The Yolo County District Attorney’s Office is faced with a proposed budget cut from the County Board of Supervisors of approximately $2 million from a $12 million budget.
The office has been able to voluntarily come up with $1.3 million out of the $2 million target by eliminating all discretionary programs, Yolo County District Attorney Jeff Reisig said in an e-mail interview.
“[We] adamantly oppose any further cuts,” Reisig said, adding that the remaining $700,000 could only be obtained if the Board of Supervisors votes to lay off prosecutors.
If prosecutors are laid off, the department would no longer be able to prosecute many crimes in Yolo County, including theft, vandalism and fighting.
Third district Supervisor Matt Rexroad said that he has not yet taken an official stance on the proposed cuts, and the board has to look at the budget in its entirety before making any decisions. It is inevitable that many cuts to public services will be made before the final budget is completed, impacting nearly every Yolo County resident, he said.
The county is facing the proposed cuts in several areas because of a struggling state economy where there has been a reduction in sales and property tax revenue which helps fund county projects, Rexroad said.
“We can zero in on public safety and prosecuting crimes, but we can’t lose sight of the fact that we’re not going to be doing other things, where the consequences are a little more indirect,” he said, citing programs such as tuberculosis control and road repairs.
Fourth district Supervisor Jim Provenza said the cuts currently on the table are a preliminary list, but at the very worst they could mean that most misdemeanor crimes will go unprosecuted.

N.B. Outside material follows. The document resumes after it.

First-principles data

Compound & Symmetry & Theory & Sommerfeld coefficient γ in r2SCAN [mJ/(mol K²)] \\
\hline
SnGaO$_{2}$ & R$\bar{3}$m, no. 166 & r²SCAN with the coupling to phonons & 1.31 \\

“If we were to cut all of them, I think that would be a disaster for public safety,” he said.
Provenza said that the county has certain “fundamental” obligations, including public safety, health and mental health. The county may have to make larger cuts in other areas in case cuts across the board severely affect these obligations.
“In the end I think we will have a budget that will protect the citizens and is fair to the citizens,” Provenza said.
The Yolo County Sheriff’s Department, while unable to speculate on specific cuts, expressed caution over cuts to prosecuting misdemeanor crimes.
“A large portion of the work we do is misdemeanor crimes, so I believe that not having the ability to prosecute those crimes would have a negative effect on the county justice system,” said Captain Rich Williams.
Meanwhile, the District Attorney emphatically made clear that he and his department opposes any further cuts because of the effect on the people of Yolo County.
“Government’s top priority is to protect our citizenry. A vote to further cut the DA’s budget in this situation would endanger our communities and be a disservice to the people of Yolo County,” Reisig said.